Gilbert & Sullivan’s Iolanthe review: An opera with a cast that is pretty close to perfect

After an audience warm-up from actor Clive Mantle’s Captain Shaw (the real Captain Shaw attended the opera’s 1882 premiere) the curtain rises to an exquisite fairy’s eye view of Arcadia.

A painted bullfinch and butterfly among the foliage are scaled up to the size of the fairies’ chorus “tripping hither, tripping thither”.

The set, resembling a picture from Victorian artist Richard Doyle’s Fairyland, is the final work of the visionary set designer Paul Brown, who died in November.

We move to the human-sized woodland of Arcadia, as the Queen of the Fairies (Yvonne Howard) recalls Iolanthe from her 25 years of banishment for the crime of marrying a mortal.

The plot involves shepherd Strephon, son of Iolanthe and therefore half-fairy half-mortal (the mortal bit being from the waist down), in love with Phyllis, ward of the Lord Chancellor.

The entire House of Lords and the Lord Chancellor himself are also in love with Phyllis.

In a startling theatrical coup, a full-size steam model of Stephenson’s Rocket bursts through the painted backcloth and disgorges a chorus of tantantara-ing peers who press their suit with Phyllis to choose one of their number.

With a nod to today’s political personalities, McCrystal gives one of the peers a blond mop, and glinting spectacles to another.

He doesn’t need to alter a word of Gilbert’s view of Tory/Whig politics as expressed in the ruminations of Guardsman Private Willis (Barnaby Rea) on the political divide, “When all night long a chap remains…”

To Gilbert’s razor-sharp wit McCrystal adds a helping of visual gags, such as Captain Shaw’s intervention when the Queen of the Fairies sets the stage alight.

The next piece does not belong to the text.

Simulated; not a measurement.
{"fragment": "Hf(HI)N", "formula": "HfHNI", "face": "HfN(100)", "about": "Part of a network of reactions for the thermal atomic layer deposition of HfN on itself. The slab was cut from the crystal at rev-vdW-DF2's lattice (a = 4.529 Å), and is 6.9 Å thick, with its lowest 50% of atoms held and Hf and N outermost. In rev-vdW-DF2 it had the lowest surface energy of 6 endings with the film's own formula, of 6 low-index faces that aren't polar, each in its smallest cell. In rev-vdW-DF2's tests of this slab with Cl, CO and an adatom, a finer k-mesh than the energies' moved an energy of adsorption by up to 0.02 eV (1.1%), a wider cell (where the site was the same) by 0.01 eV (0.6%), and more held layers by 0.07 eV (3.0%), where the percentages are of those energies' mean size. Its low work function can bring the program's warning of density in the vacuum, but on TiN(100), whose own is 0.3 eV higher, 7.5 Å more vacuum moved the energies of NH₃, NH₂ and Br by under 0.001 eV (0.1% of their binding). Vibrations are taken on a rigid slab, so by the reduced mass the stretch of a bond to one of its N, other than H's, can be a quarter or more too low.", "method": "Plane-wave PAW DFT. rev-vdW-DF2 made the structures and vibrations, from starts that learned potentials proposed, and r²SCAN+rVV10, optB88-vdW and RPBE are single points on those structures. optB88-vdW is close kin to rev-vdW-DF2, so their agreement shows little, and RPBE has no dispersion, so it binds large fragments too weakly. A star marks what is adsorbed. Each fragment is alone in its cell on a clean face, where a film that grows is crowded and rough. Energies are electronic, with no zero-point energy unless they say so. The slab is Hf40N40, with its lowest 40 atoms held, in a cell of 1.03 nm² by 25 Å, with a dipole correction. Its k-mesh is 2×2 shifted for structures and 3×3 for energies, which are extrapolated from a Gaussian smearing of 0.2 eV. Each energy had a search for lower electronic states. rev-vdW-DF2's also tested for a magnet, and the other methods have spin only where it found one. Free molecules and solids were relaxed in rev-vdW-DF2 too, in cells and meshes of their own, and each method has one cutoff for them and the slab. Atoms count as bonded within 1.22 times the sum of their covalent radii plus 0.1 Å, and hollows of different stacking aren't told apart.", "search": "The learned potential PET-MAD relaxed 112 starts, which were made by docking it at random sites. It then tried 64 changes to the lowest. Another learned potential relaxed 144 more starts. DFT relaxed 5 of the proposed structures.", "known_errors": ["Against 9 binding energies of H, O and small molecules on Ru, Rh and Ir, derived from measurements, the mean absolute error was 0.33 eV (29% of the mean size) in rev-vdW-DF2, 0.49 (43%) in r²SCAN+rVV10, 0.33 (29%) in optB88-vdW and 0.29 (25%) in RPBE. In rev-vdW-DF2, all of them were too strong. RPBE's error is mostly that of NH₃ and two alkanes, which it binds too weakly or not at all. In rev-vdW-DF2, 7 differences between them of over 0.2 eV (0.61 on average) were 25% off, and 100% had the right sign. So rev-vdW-DF2 missed our pass mark (0.2 eV and 25%, with differences under 50% off and 85% right in sign). Trends between faces are barely tested. No measured case had a halogen, a precursor or a large ligand, or was on Mo or a compound.", "In all 26 whole reactions that were checked against tabulated enthalpies (of metal halides, carbonyls and RuO₄), all four methods put the way from the gaseous precursor to the film too far uphill, by a mean 1.6 to 1.9 eV a molecule (47% to 57% of the mean size). Their spread doesn't show this error, and how it's shared among the steps is unknown.", "A random 75 early fragments were searched again, about three times as hard and from another seed. In rev-vdW-DF2 that found a state over 0.1 eV lower (3% of a mean formation energy) in 6 of them, by at most 0.8 eV. The larger ones among them had had about 50 to 65 starts on PET-MAD, where later ones have 112."], "first_starts_that_became_something_else_on_PET-MAD": {"HfNI* + H*": 77, "Hf(NH)I*": 6, "HfHNI*": 5, "HfN* + HI*": 3}, "formation_energy_eV": {"reaction": "Hf(solid) + HI(g) + NH3(g) → Hf(HI)N* + 1.5 H2(g)", "rev-vdW-DF2": -0.24, "r²SCAN+rVV10": -0.46, "optB88-vdW": -0.56, "RPBE": 0.45, "range": "1.01 eV, 236% of their mean size (0.32 eV without RPBE)", "signs": "differ"}, "in_rev-vdW-DF2": {"bonded": "Hf to 4 Hf and 1 N; N to 1 Hf", "bonds_to_the_slab_Å": {"Hf1–N(s)": [2.13], "Hf1–Hf(s)": [2.99, 3.11, 3.27, 3.29], "N4–Hf(s)": [1.99]}, "own_bonds_Å": {"Hf1–I2": 2.92, "I2–H3": 1.82, "Hf1–N4": 1.88}, "bader_charge_e": -0.57, "bader_charges_e": {"Hf1": 1.24, "I2": -0.24, "H3": -0.17, "N4": -1.4}, "work_function_eV": {"clean": 2.87, "with_it": 3.78}, "d_band_centre_of_the_bonded_atoms_when_clean_eV": 1.44, "largest_move_of_a_slab_atom_Å": 0.34, "wavenumbers_cm-1": "19 29 54 98 104 158 182 284 347 598 745 1247", "poses_and_their_eV_above_it_on_the_structures_mesh": [["Hf to 4 Hf and 1 N; N to 1 Hf", 0.0], ["Hf to 4 Hf and 1 N; I to 1 Hf; N to 1 Hf", 0.0], ["Hf to 4 Hf and 1 N; I to 1 Hf; N to 1 Hf", 0.05], ["Hf to 4 Hf and 1 N; N to 1 Hf", 0.16]], "structure_Å": "Hf1 0.00 0.00 2.13; I2 -2.59 0.36 3.43; H3 -3.07 -0.02 5.15; N4 0.98 1.60 2.14; Hf(s) 1.14 1.97 0.19; Hf(s) 2.16 -1.18 -0.05; Hf(s) -2.01 0.93 -0.05; Hf(s) -0.93 -2.20 -0.10; N(s) 0.08 -0.09 0.00"}, "doubts": ["Some of these results are doubtful; see the notes after them."], "notes_on_the_results": {"doubts": ["It had the program's warning on its electronic state: density in vacuum.", "In DFT 1 of its 5 starts didn't stay whole, and the lowest of those became HfNI* + H*, so this minimum may be a high and short-lived one, whose energy is no guide to how strongly the face binds it."]}, "run_times": ["a search for a fragment's poses with the learned potential PET-MAD (84 atoms): 412 s on 16 vCPUs (AMD EPYC).", "relaxations with a learned potential, and not DFT (84 atoms): 22 s on one shared H100.", "rev-vdW-DF2 relaxation of a slab, 6 runs (80 to 84 atoms): 41 to 618 s each on 16 vCPUs (AMD EPYC, Intel Xeon).", "rev-vdW-DF2 single point on a slab, with a search for lower electronic states, 4 runs (80 to 84 atoms): 50 to 844 s each on 16 vCPUs (AMD EPYC, Intel Xeon).", "r²SCAN+rVV10 single point on a slab, with a search for lower electronic states, 2 runs (80 to 84 atoms): 185 to 500 s each on 16 vCPUs (AMD EPYC, Intel Xeon).", "optB88-vdW single point on a slab, with a search for lower electronic states, 2 runs (80 to 84 atoms): 68 to 94 s each on 16 vCPUs (AMD EPYC).", "RPBE single point on a slab, with a search for lower electronic states, 2 runs (80 to 84 atoms): 60 to 65 s each on 16 vCPUs (AMD EPYC).", "rev-vdW-DF2 force constants of an adsorbate by finite differences in the DFT code (84 atoms): 792 s on 16 vCPUs (Intel Xeon)."]}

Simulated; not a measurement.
{"series": "dissociative adsorption, as the face changes (reaction: SiH₂Cl₂(g) → SiH₂Cl* + Cl*; crystal: 4H-SiC; cover of the other sites: H; site: an atom of a step's edge and a top atom bonded to it)", "what_changes": "the face", "about": "These values are gathered from the members' own records, and the series may have further members that aren't given here. A pair of members is compared in the methods that have both. The methods disagree on it if two put it in opposite orders, each by more than any stated margin, and it's otherwise too close to tell if one is within that margin. Signs are counted likewise. A percentage is null where the mean size is within the margin. Agreement between methods doesn't show that they're right.", "quantities": [{"quantity": "the adsorption energy, in eV", "methods_and_checks": ["Plane-wave PAW DFT on slabs in the DFT code, with no zero-point terms. A learned potential proposed the structures, r²SCAN+rVV10 converged them, and any other method is a single point on those. This sort of step missed our check against measurements. Against 5 measured activation energies of hydrides' and HCl's sticking on Si(001) and Ge(001), with zero-point terms added and the lowest of our mechanisms for each, r²SCAN+rVV10 was off by 0.35 eV on average (132% of their mean size), and too low in each. On the same structures the error was 0.32 eV (121%) in HSE06-D3(BJ), 0.25 eV (94%) in rev-vdW-DF2, 0.24 eV (88%) in RPBE. Of 4 differences over 0.3 eV between those cases, r²SCAN+rVV10 had the right sign in 4, and was off by 0.14 eV (30%) on average. An apparent activation energy of sticking is only a rough measure of the saddle's energy from the gas. RPBE has no dispersion term, so can put a state that dispersion binds, as it does a large adsorbed molecule, far too high. The methods' agreement is therefore also counted without it."], "members": [{"member": "(000-1) with bilayer steps, at an atom of a step's edge and a top atom bonded to it (bare Si and bare C)", "r²SCAN+rVV10": -0.49, "HSE06-D3(BJ)": -0.68, "rev-vdW-DF2": -0.47, "RPBE": 0.21, "ωB97M-V": -0.56}, {"member": "(0001) with bilayer steps, at an atom of a step's edge and a top atom bonded to it (bare C and bare Si)", "r²SCAN+rVV10": -0.47, "HSE06-D3(BJ)": -0.6, "rev-vdW-DF2": -0.42, "RPBE": 0.11, "ωB97M-V": -0.47}], "agreement": {"margin": 0.03, "all methods but RPBE": {"on_each_member's_sign": {"agree": 2, "disagree": 0}, "on_each_pair's_order": {"agree": 0, "disagree": 0, "too_close_to_tell": 1}}, "all methods": {"on_each_member's_sign": {"agree": 0, "disagree": 2}, "on_each_pair's_order": {"agree": 0, "disagree": 1}}, "HSE06-D3(BJ) against r²SCAN+rVV10": {"on_each_member's_sign": {"agree": 2, "disagree": 0}, "on_each_pair's_order": {"agree": 0, "disagree": 0, "too_close_to_tell": 1}, "mean_difference": -0.16, "mean_absolute_difference_as_percent_of_the_mean_size": 33.3, "mean_absolute_difference_in_changes_between_members_as_percent_of_their_mean_size": null}, "rev-vdW-DF2 against r²SCAN+rVV10": {"on_each_member's_sign": {"agree": 2, "disagree": 0}, "on_each_pair's_order": {"agree": 0, "disagree": 0, "too_close_to_tell": 1}, "mean_difference": 0.035, "mean_absolute_difference_as_percent_of_the_mean_size": 7.3, "mean_absolute_difference_in_changes_between_members_as_percent_of_their_mean_size": null}, "ωB97M-V against r²SCAN+rVV10": {"on_each_member's_sign": {"agree": 2, "disagree": 0}, "on_each_pair's_order": {"agree": 0, "disagree": 0, "too_close_to_tell": 1}, "mean_difference": -0.035, "mean_absolute_difference_as_percent_of_the_mean_size": 7.3, "mean_absolute_difference_in_changes_between_members_as_percent_of_their_mean_size": null}, "RPBE against r²SCAN+rVV10": {"on_each_member's_sign": {"agree": 0, "disagree": 2}, "on_each_pair's_order": {"agree": 0, "disagree": 0, "too_close_to_tell": 1}, "mean_difference": 0.64, "mean_absolute_difference_as_percent_of_the_mean_size": 133.3, "mean_absolute_difference_in_changes_between_members_as_percent_of_their_mean_size": null}}}, {"quantity": "the reaction energy, in eV", "methods_and_checks": ["Plane-wave PAW DFT on slabs in the DFT code, with no zero-point terms. A learned potential proposed the structures, r²SCAN+rVV10 converged them, and any other method is a single point on those. This sort of step missed our check against measurements. Against 5 measured activation energies of hydrides' and HCl's sticking on Si(001) and Ge(001), with zero-point terms added and the lowest of our mechanisms for each, r²SCAN+rVV10 was off by 0.35 eV on average (132% of their mean size), and too low in each. On the same structures the error was 0.32 eV (121%) in HSE06-D3(BJ), 0.25 eV (94%) in rev-vdW-DF2, 0.24 eV (88%) in RPBE. Of 4 differences over 0.3 eV between those cases, r²SCAN+rVV10 had the right sign in 4, and was off by 0.14 eV (30%) on average. An apparent activation energy of sticking is only a rough measure of the saddle's energy from the gas. RPBE has no dispersion term, so can put a state that dispersion binds, as it does a large adsorbed molecule, far too high. The methods' agreement is therefore also counted without it."], "members": [{"member": "(000-1) with bilayer steps, at an atom of a step's edge and a top atom bonded to it (bare Si and bare C)", "r²SCAN+rVV10": -3.37, "HSE06-D3(BJ)": -3.65, "rev-vdW-DF2": -3.19, "RPBE": -2.16, "ωB97M-V": -3.58}, {"member": "(0001) with bilayer steps, at an atom of a step's edge and a top atom bonded to it (bare C and bare Si)", "r²SCAN+rVV10": -2.78, "HSE06-D3(BJ)": -3.1, "rev-vdW-DF2": -2.62, "RPBE": -1.55, "ωB97M-V": -2.99}], "agreement": {"margin": 0.03, "all methods but RPBE": {"on_each_member's_sign": {"agree": 2, "disagree": 0}, "on_each_pair's_order": {"agree": 1, "disagree": 0}}, "all methods": {"on_each_member's_sign": {"agree": 2, "disagree": 0}, "on_each_pair's_order": {"agree": 1, "disagree": 0}}, "HSE06-D3(BJ) against r²SCAN+rVV10": {"on_each_member's_sign": {"agree": 2, "disagree": 0}, "on_each_pair's_order": {"agree": 1, "disagree": 0}, "mean_difference": -0.3, "mean_absolute_difference_as_percent_of_the_mean_size": 9.8, "mean_absolute_difference_in_changes_between_members_as_percent_of_their_mean_size": 6.8}, "rev-vdW-DF2 against r²SCAN+rVV10": {"on_each_member's_sign": {"agree": 2, "disagree": 0}, "on_each_pair's_order": {"agree": 1, "disagree": 0}, "mean_difference": 0.17, "mean_absolute_difference_as_percent_of_the_mean_size": 5.5, "mean_absolute_difference_in_changes_between_members_as_percent_of_their_mean_size": 3.4}, "ωB97M-V against r²SCAN+rVV10": {"on_each_member's_sign": {"agree": 2, "disagree": 0}, "on_each_pair's_order": {"agree": 1, "disagree": 0}, "mean_difference": -0.21, "mean_absolute_difference_as_percent_of_the_mean_size": 6.8, "mean_absolute_difference_in_changes_between_members_as_percent_of_their_mean_size": 0.0}, "RPBE against r²SCAN+rVV10": {"on_each_member's_sign": {"agree": 2, "disagree": 0}, "on_each_pair's_order": {"agree": 1, "disagree": 0}, "mean_difference": 1.22, "mean_absolute_difference_as_percent_of_the_mean_size": 39.7, "mean_absolute_difference_in_changes_between_members_as_percent_of_their_mean_size": 3.4}}}]}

Arcadian shepherd and shepherdess Strephon and Phyllis are clothed in toile de jouy costumes and accompanied by model sheep.

The Coliseum’s flying equipment frequently wings fairies and mortals through the air.

The cast is pretty close to perfect.

ENO Harewood Artist Samantha Price brings a lyrical mezzo to the title role.

Yvonne Howard is a commanding Queen of the Fairies and Andrew Shore is appealing as the troubled Lord Chancellor.

Ellie Laugharne and Marcus Farnsworth as the young lovers complement each other beautifully.

Ben Johnson as Earl Tolloller and Ben McAteer as the Earl of Mountararat have a touching buddy moment.

A favourite piece of McCrystal’s slapstick involves the Lord Chancellor’s Page boy, rubber-limbed actor Richard Leeming, ending up as the peers’ punchbag when he presumes to use the Woolsack as a trampoline.

English National Opera’s orchestra under conductor Timothy Henty plays with verve, and also brings out the subtle aspects of Sullivan’s allusions to Mendelssohn and Wagner in this joyously theatrical evening.